The problem of complementary recommendations is slightly more complex since we need to distinguish cross-class substitutes from cross-class complements. We derive anchor class and complementary class relationships from historical order data. We first calculate a Term Frequency (TF) score to represent how often two classes are co-ordered. Then, we penalize popular SKUs by applying an inverse document frequency (IDF) term to penalize dominating complementary classes.

We use model hyperparameters to set thresholds on the minimum value of co-orders, TF, and IDF for a complementary class to be considered. We have observed that without the IDF term, the most co-purchased classes of any anchor class will have a high chance of being dominated by our best-selling categories at Wayfair, such as area rugs and bedding. We also found that applying the IDF term can help us more accurately identify complementary classes. The TFIDF score determines the final ordering of the complementary classes. The higher the TFIDF score, the stronger the complementary relationship between the two classes.

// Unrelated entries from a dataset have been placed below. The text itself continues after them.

V2 -0.00175 -0.00129 -0.00050
Nb1 -0.05607 0.00003 -0.00583
Nb2 0.00092 -0.00359 0.00329
Ta1 -0.00150 -0.00046 -0.00048
Ta2 -0.02592 -0.02006 0.00586

S11 moved by 0.00502 0.01413 -0.00019; energy -94052.814868
P1 -0.00153 -0.00040 0.00132
P2 0.00188 -0.00070 -0.00119
S1 0.00027 -0.00066 -0.00059
S2 0.00190 -0.00003 0.00108
S3 -0.00176 0.00294 -0.00699
S4 0.00282 -0.00169 -0.00087
S5 -0.00119 -0.00153 0.00025
S6 0.01159 0.00353 -0.00075
S7 -0.00052 0.00104 -0.00021
S8 0.00029 0.00034 -0.00016
S9 0.00012 0.00408 0.00696
S10 -0.00024 0.00006 0.00098
S11 -0.06401 -0.16594 -0.01025
S12 -0.00025 -0.00004 0.00054
S13 0.00720 0.00631 0.00838
S14 -0.00063 0.00043 -0.00030
S15 0.00010 -0.00230 0.00051
S16 0.00155 -0.00392 -0.00389
S17 0.00340 0.00919 -0.00393
S18 0.00004 0.00114 0.00137
S19 -0.00057 0.00518 -0.00906
S20 -0.00123 -0.00018 0.00046
S21 0.00305 0.00520 -0.00293
S22 -0.00094 0.00028 -0.00083
S23 0.00924 -0.00160 -0.00599
S24 -0.00065 -0.00001 0.00059
S25 -0.00017 0.00071 -0.00123
S26 0.00067 0.00045 0.00118
S27 -0.00009 0.00156 -0.00167
S28 -0.01033 0.01099 0.00045
S29 0.00014 -0.00028 -0.00016
S30 0.00288 -0.00174 0.00144
S31 -0.00098 -0.00224 0.00421
S32 0.00009 0.00111 -0.00007
Cl1 -0.00123 -0.00026 -0.00209
Cl2 -0.00084 -0.00039 0.00042
Cl3 -0.00236 0.00675 0.00246
Cl4 0.00015 -0.00069 0.00042
Cl5 0.00044 -0.00036 -0.00064
Cl6 -0.00033 0.00101 0.00128
Cl7 -0.00011 -0.00072 0.00126
Cl8 -0.00101 -0.00066 0.00000
Ti1 0.00410 0.01093 0.00668
Ti2 0.00094 -0.00079 0.00042
Ti3 0.00155 0.00042 -0.00208
Ti4 -0.00053 0.01468 0.00593
Ti5 0.00059 -0.00055 0.00194
Ti6 -0.00187 0.00304 0.00062
Ti7 0.00191 -0.00067 -0.00061
Ti8 0.00070 0.00071 0.00093
V1 0.00147 -0.00091 -0.00002
V2 -0.00120 -0.00028 -0.00103
Nb1 0.01347 0.02089 0.00267
Nb2 0.00178 0.00047 0.00049
Ta1 0.00054 0.00014 0.00352
Ta2 0.01972 0.07595 -0.00129

S11 moved by -0.00502 -0.01413 0.00019; energy -94052.814842
P1 -0.00094 0.00088 0.00186
P2 0.00083 0.00117 -0.00046
S1 0.00097 0.00163 -0.00097
S2 -0.00354 -0.00097 0.00180
S3 0.00071 -0.00274 0.00502
S4 -0.00066 0.00196 0.00162
S5 -0.00090 -0.00029 0.00009
S6 -0.00801 -0.00169 0.00139
S7 -0.00048 0.00054 0.00018
S8 0.00125 -0.00125 -0.00097
S9 -0.00171 -0.00521 -0.00875
S10 -0.00083 0.00027 0.00145
S11 0.06587 0.17252 0.00861
S12 0.00001 -0.00024 0.00070
S13 -0.00480 -0.00617 -0.00902
S14 0.00034 -0.00019 -0.00069
S15 -0.00026 -0.00296 0.00050
S16 -0.00126 0.00222 -0.00023
S17 -0.00518 -0.01046 0.00371
S18 0.00023 0.00106 0.00183
S19 0.00124 -0.00596 0.00756
S20 0.00012 -0.00027 -0.00076
S21 -0.00183 -0.00538 0.00139
S22 -0.00051 0.00075 -0.00174
S23 -0.00949 0.00258 0.00255
S24 -0.00024 -0.00031 0.00106
S25 -0.00005 -0.00055 0.00012
S26 -0.00100 0.00114 0.00093
S27 0.00028 0.00017 0.00103
S28 0.01040 -0.01086 0.00005
S29 0.00031 -0.00133 0.00077
S30 -0.00311 0.00341 -0.00256
S31 0.00291 0.00078 -0.00553
S32 0.00026 0.00050 0.00043
Cl1 0.00001 -0.00017 0.00020
Cl2 -0.00006 -0.00024 0.00090
Cl3 0.00287 -0.00782 0.00110
Cl4 0.00045 -0.00051 0.00044
Cl5 0.00010 0.00084 0.00025
Cl6 0.00044 0.00045 0.00097
Cl7 -0.00077 0.00074 0.00126
Cl8 0.00141 0.00133 0.00029
Ti1 -0.00687 -0.01079 -0.00571
Ti2 0.00047 0.00053 -0.00160
Ti3 0.00007 0.00233 -0.00336
Ti4 0.00298 -0.00999 -0.00302
Ti5 -0.00061 0.00099 -0.00136
Ti6 -0.00360 -0.00349 0.00046
Ti7 0.00178 -0.00007 -0.00109
Ti8 0.00049 0.00049 0.00043
V1 0.00028 0.00028 -0.00010
V2 -0.00205 -0.00108 0.00087
Nb1 -0.01730 -0.02303 -0.00557
Nb2 0.00038 -0.00322 0.00045
Ta1 -0.00178 0.00102 -0.00341
Ta2 -0.01956 -0.08337 0.00458

S11 moved by 0.00506 0.00205 0.01397; energy -94052.815313
P1 0.00041 -0.00190 0.00254
P2 0.00119 0.00007 -0.00083
S1 0.00251 -0.00137 0.00115
S2 -0.00065 -0.00012 0.00079
S3 -0.00077 -0.00262 0.00173
S4 -0.00998 0.00450 0.00499
S5 -0.00203 -0.00047 0.00172
S6 0.00319 0.00248 -0.00118
S7 -0.00047 0.00054 -0.00013
S8 0.00060 -0.00101 0.00005
S9 -0.00025 0.00361 0.00071
S10 -0.00051 -0.00014 0.00091
S11 -0.05401 -0.03996 -0.10224
S12 -0.00030 0.00009 0.00076
S13 0.00407 0.00605 0.00432
S14 -0.00049 0.00027 -0.00050
S15 0.00028 -0.00276 0.00044
S16 0.00183 -0.00285 -0.00496
S17 0.00043 0.00119 0.00033
S18 0.00047 0.00091 0.00186
S19 -0.00087 -0.01095 0.00678
S20 -0.00015 -0.00035 -0.00019
S21 0.00107 0.00105 -0.00059
S22 -0.00107 0.00055 -0.00128
S23 -0.00036 -0.00040 -0.00397
S24 -0.00046 -0.00026 0.00082
S25 -0.00050 -0.00081 0.00006
S26 0.00241 0.00015 0.00142
S27 -0.00011 -0.00025 0.00059
S28 0.00183 -0.00156 -0.00248
S29 0.00038 -0.00154 0.00047
S30 0.00996 0.00009 0.00260
S31 -0.00173 0.00104 0.00653
S32 0.00014 0.00093 0.00053
Cl1 0.00562 -0.00349 0.00001
Cl2 -0.00113 -0.00030 0.00067
Cl3 -0.00030 0.00157 0.00129
Cl4 0.00024 -0.00061 0.00027
Cl5 0.00004 -0.00008 0.00012
Cl6 0.00011 0.00057 0.00098
Cl7 -0.00066 0.00027 0.00206
Cl8 -0.00139 0.00063 0.00068
Ti1 0.01184 0.00155 0.04200
Ti2 0.00042 0.00019 0.00018
Ti3 0.00116 0.00199 -0.00192
Ti4 -0.00203 0.01086 0.00876
Ti5 0.00127 0.00194 0.00207
Ti6 -0.00132 0.00054 0.00004
Ti7 0.00231 -0.00040 -0.00117
Ti8 0.00033 0.00082 0.00027
V1 0.00166 -0.00109 -0.00051
V2 -0.00183 -0.00041 0.00018
Nb1 0.01754 0.00335 0.01892
Nb2 -0.00048 -0.00037 0.00047
Ta1 0.00026 0.00459 -0.00217
Ta2 0.01033 0.02365 0.00299

S11 moved by -0.00506 -0.00205 -0.01397; energy -94052.815309
P1 -0.00288 0.00246 0.00063
P2 0.00155 0.00039 -0.00082
S1 -0.00132 0.00233 -0.00288
S2 -0.00113 -0.00091 0.00207
S3 -0.00014 0.00281 -0.00368
S4 0.01246 -0.00422 -0.00446
S5 -0.00009 -0.00125 -0.00156
S6 0.00003 -0.00082 0.00172
S7 -0.00049 0.00100 0.00024
S8 0.00085 0.00014 -0.00112
S9 -0.00131 -0.00476 -0.00233
S10 -0.00057 0.00023 0.00131
S11 0.05426 0.03876 0.10489
S12 0.00008 -0.00031 0.00050
S13 -0.00154 -0.00595 -0.00467
S14 -0.00005 -0.00016 -0.00064
S15 -0.00011 -0.00266 0.00083
S16 -0.00153 0.00114 0.00085
S17 -0.00201 -0.00224 -0.00073
S18 -0.00024 0.00122 0.00136
S19 0.00153 0.01013 -0.00839
S20 -0.00089 -0.00008 -0.00005
S21 0.00019 -0.00097 -0.00109
S22 -0.00037 0.00043 -0.00131
S23 0.00046 0.00137 0.00049
S24 -0.00045 -0.00006 0.00082
S25 0.00033 0.00090 -0.00123
S26 -0.00267 0.00140 0.00074
S27 0.00042 0.00198 -0.00112
S28 -0.00194 0.00206 0.00286
S29 0.00003 -0.00013 0.00023
S30 -0.00986 0.00166 -0.00356
S31 0.00385 -0.00244 -0.00757
S32 0.00010 0.00076 -0.00016
Cl1 -0.00708 0.00325 -0.00191
Cl2 0.00023 -0.00040 0.00060
Cl3 0.00093 -0.00285 0.00231
Cl4 0.00054 -0.00069 0.00034
Cl5 0.00042 0.00065 -0.00046
Cl6 -0.00004 0.00093 0.00124
Cl7 -0.00022 -0.00015 0.00064
Cl8 0.00184 0.00000 -0.00047
Ti1 -0.01582 -0.00129 -0.04443
Ti2 0.00115 -0.00009 -0.00149
Ti3 0.00050 0.00092 -0.00369
Ti4 0.00441 -0.00595 -0.00624
Ti5 -0.00145 -0.00145 -0.00143
Ti6 -0.00435 -0.00100 0.00100
Ti7 0.00153 -0.00042 -0.00008
Ti8 0.00034 0.00044 0.00094
V1 0.00015 0.00039 0.00036
V2 -0.00136 -0.00100 -0.00042
Nb1 -0.02145 -0.00556 -0.02182
Nb2 0.00267 -0.00243 0.00051
Ta1 -0.00155 -0.00347 0.00235
Ta2 -0.00790 -0.02408 -0.00012

S12 moved by 0.01500 -0.00025 -0.00019; energy -94052.814873
P1 0.00168 0.00326 0.00041
P2 0.00439 -0.00052 0.00237
S1 0.00091 0.00310 -0.00170
S2 -0.00120 -0.00081 0.00112
S3 0.00734 -0.00091 -0.01653
S4 0.00028 0.00032 -0.00020
S5 0.00374 0.00500 -0.00086
S6 0.00125 0.00048 0.00252
S7 0.00157 -0.00381 -0.00410
S8 0.01280 -0.00978 0.00639
S9 -0.00080 -0.00042 -0.00114
S10 0.00328 0.00588 0.00608
S11 -0.00018 -0.00052 -0.00044
S12 -0.17737 0.01203 0.01065
S13 0.00115 0.00030 -0.00006
S14 0.00052 -0.00112 -0.00161
S15 -0.00013 -0.00305 0.00023
S16 -0.00031 -0.00147 -0.00108
S17 -0.00088 -0.00082 -0.00005
S18 -0.00020 0.00064 0.00141
S19 0.00025 -0.00047 -0.00098
S20 -0.00146 -0.00073 0.00021
S21 0.00054 0.00013 -0.00066
S22 -0.00107 0.00261 -0.00206
S23 0.00000 0.00035 -0.00181
S24 -0.00092 0.00073 0.00005
S25 0.00021 -0.00035 0.00210
S26 -0.00009 0.00067 0.00096
S27 0.00881 -0.01432 0.00076
S28 -0.00022 0.00013 0.00018
S29 0.00541 -0.00091 0.00628
S30 -0.00054 0.00082 -0.00058
S31 0.00138 -0.00261 -0.00214
S32 0.01232 0.00638 -0.01027
Cl1 -0.00022 0.00008 -0.00141
Cl2 -0.00139 -0.00051 0.00103
Cl3 0.00018 -0.00054 0.00100
Cl4 0.00102 -0.00107 0.00001
Cl5 0.00071 -0.00016 0.00014
Cl6 0.00069 0.00024 0.00056
Cl7 -0.00051 -0.00052 0.00160
Cl8 -0.00072 0.00067 -0.00011
Ti1 -0.00119 -0.00072 0.00141
Ti2 0.01699 0.00291 0.00968
Ti3 0.00067 0.00264 -0.00089
Ti4 0.00119 0.00249 0.00287
Ti5 0.00023 0.00095 -0.00063
Ti6 -0.00279 0.00125 0.00023
Ti7 0.01803 0.01006 0.00073
Ti8 -0.00023 0.00128 0.00143
V1 0.03294 -0.01538 -0.01290
V2 -0.00162 -0.00033 0.00017
Nb1 -0.00172 -0.00082 -0.00110
Nb2 0.00138 -0.00094 0.00071
Ta1 0.05262 -0.00170 -0.00159
Ta2 0.00133 -0.00013 0.00156

S12 moved by -0.01500 0.00025 0.00019; energy -94052.814856
P1 -0.00413 -0.00277 0.00282
P2 -0.00165 0.00101 -0.00406
S1 0.00029 -0.00232 0.00011
S2 -0.00064 -0.00020 0.00170
S3 -0.00840 0.00108 0.01474
S4 0.00212 -0.00001 0.00081
S5 -0.00598 -0.00685 0.00105
S6 0.00196 0.00121 -0.00187
S7 -0.00260 0.00540 0.00425
S8 -0.01111 0.00873 -0.00736
S9 -0.00067 -0.00068 -0.00052
S10 -0.00422 -0.00561 -0.00372
S11 -0.00001 -0.00032 -0.00011
S12 0.18129 -0.01168 -0.00893
S13 0.00133 -0.00008 -0.00019
S14 -0.00108 0.00119 0.00044
S15 0.00032 -0.00237 0.00104
S16 0.00062 -0.00024 -0.00304
S17 -0.00072 -0.00030 -0.00033
S18 0.00039 0.00145 0.00183
S19 0.00041 -0.00017 -0.00078
S20 0.00045 0.00027 -0.00043
S21 0.00068 -0.00007 -0.00101
S22 -0.00040 -0.00157 -0.00053
S23 -0.00002 0.00062 -0.00159
S24 0.00002 -0.00105 0.00158
S25 -0.00043 0.00046 -0.00336
S26 -0.00027 0.00093 0.00116
S27 -0.00863 0.01623 -0.00130
S28 0.00019 0.00025 0.00023
S29 -0.00513 -0.00082 -0.00573
S30 0.00033 0.00089 -0.00052
S31 0.00083 0.00107 0.00094
S32 -0.01183 -0.00462 0.01045
Cl1 -0.00113 -0.00037 -0.00043
Cl2 0.00046 -0.00012 0.00027
Cl3 0.00045 -0.00074 0.00262
Cl4 -0.00023 -0.00023 0.00061
Cl5 -0.00027 0.00073 -0.00046
Cl6 -0.00062 0.00126 0.00167
Cl7 -0.00037 0.00064 0.00113
Cl8 0.00114 0.00000 0.00037
Ti1 -0.00172 0.00096 -0.00047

table ranking anchor class of Beds to Complementary classes Nightstands, mattresses, Dressers & Chests — Fig 7. Example output from our Complementary Class Metric. The ranking is based on the TFIDF score. We determine nightstands to be the most complementary class to beds.

After we identify complementary class pairs, we train the model at the class-pair level. In other words, we build a graph for each complementary class pair. Training models at the complementary class pair level has the additional advantage of speeding up the training process via parallelism. Additionally, this approach prevents long-tailed classes from being underrepresented in a larger, unified graph.

Adaptation 4: Overcome the Cold Start Problem

A cold start happens when new products arrive on e-commerce platforms. It’s a known problem for any collaborative filtering model since this type of model relies on the item's interactions to make recommendations. At first, we considered using a content-based model as a direct fallback strategy for Hedwig to solve the problem. However, we found that content-based models are likely to recommend SKUs with fewer reviews, contrary to customer preferences.

We leverage our in-house content-based product similarity embeddings to address this problem, built using imagery, product descriptions, and other product features. These embeddings help us find substitutes for SKUs with low or no visibility in the Hedwig graph. We will first retrieve the top 10 nearest neighbors in the product similarity embedding space for these low visibility SKUs. We then examine if any of the ten neighbors are already in our bipartite graph. Once we find a neighbor in the graph, we’ll insert this low visibility SKU into the same customer curation as its neighbor. We only allow these low or no visibility SKUs to be inserted into a maximum of two customer curations. We found that if we insert a new SKU too aggressively, we disrupt the original graph structure, which leads to worse performance in our offline tests.

We Drive Results

Hedwig’s flexibility and scalability have proven themselves at Wayfair. To date, three versions of the Hedwig model have been productionized. These include an in-class substitutes model, a cross-class substitutes model, and a cross-class complementary model. The latest iteration of the Hedwig model also incorporates product similarity embeddings to further improve coverage for SKUs without customer interactions, improving the implicit feedback weights in the graph and expanding out the training data to capture relatively long-term signals. Our recent online A/B tests have shown that the new Hedwig models drive better customer engagement and bring more incremental value across a variety of placements on all Wayfair stores!

We are Never Done

Today, Hedwig is still more widely used as a stand-alone recommendation model for different touchpoints. The next item on our checklist is to integrate it with our existing single-class ranking model and start building a personalized cross-class ranking model to continue to improve on the user experience. In the meantime, we’re looking to scale the granularity of our recommendations to specific product options rather than top-level products. We hope that these more detailed recommendations will delight our customers.